I will preface this blog entry by saying that the title is actually not true. While in 7 hours I will be traveling and I will be alone, I will have my beloved older sister to greet me on the other side. This will allow me to dip my toes into solo travel, but not be full confronted by it. The truth is that it will not be truly traveling alone until Wednesday night, when I will embark on a flight from Philadelphia to Dublin. Then the real adventure will begin, and I will have ‘gone solo’(I say this so much because I absolutely love Roald Dahl’s book of this name).
I expect Philadelphia to be nice; it’s a city I’ve been to before, I will be staying with my sister in her apartment, and my phone will work there. While I am immensely excited for my trip to Dublin(and later on Manchester), I would be lying if I said I wasn’t a little apprehensive. If I’m being honest, for so long I had looked at this trip like an escape; something to fantasize about in class to make infinite series or the intricacies of Vietnamese independence a bit more manageable. However, over the past month I have seen my motivation levels skyrocket, and my mood improve so much to the point where. . . I no longer need an escape.
Reflecting on this makes me extremely happy. So happy, that I will not even attempt to fluff up these sentences with useless vocabulary. By feeling comfortable with where I am at, at home, I can go into this trip with no worries or weight on my back. All the expectations I had previously had, for it to be a trip that gets me out of my rut, are gone.
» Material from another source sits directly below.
Compound	Space group	Case	Theory	Isotopically pure lattice thermal conductivity [W/(m K)]
GaF<sub>2</sub>	P4<sub>2</sub>/mnm	at a temperature of 300 K	ML-r²SCAN+U	2.61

I am very thankful for that. Now I can simply just experience everything Philadelphia, Dublin, and Manchester have to offer me.
So in summary, I’m a little scared, and very excited. On my thoughts page, I discussed about how recently everything I have been consuming has been centered around a theme of participating(The Perks of Being a Wallflower), making a push for what you want(Push), and on and on. I think my gravitation towards those themes, of adventure, putting yourself out there, and pursuing happiness, were a manifestation of my desire to be my own hero(like the ones I root for in books, movies, TV shows, etc).
So in 7 hours, I will participate, and not be a bystander in my own life.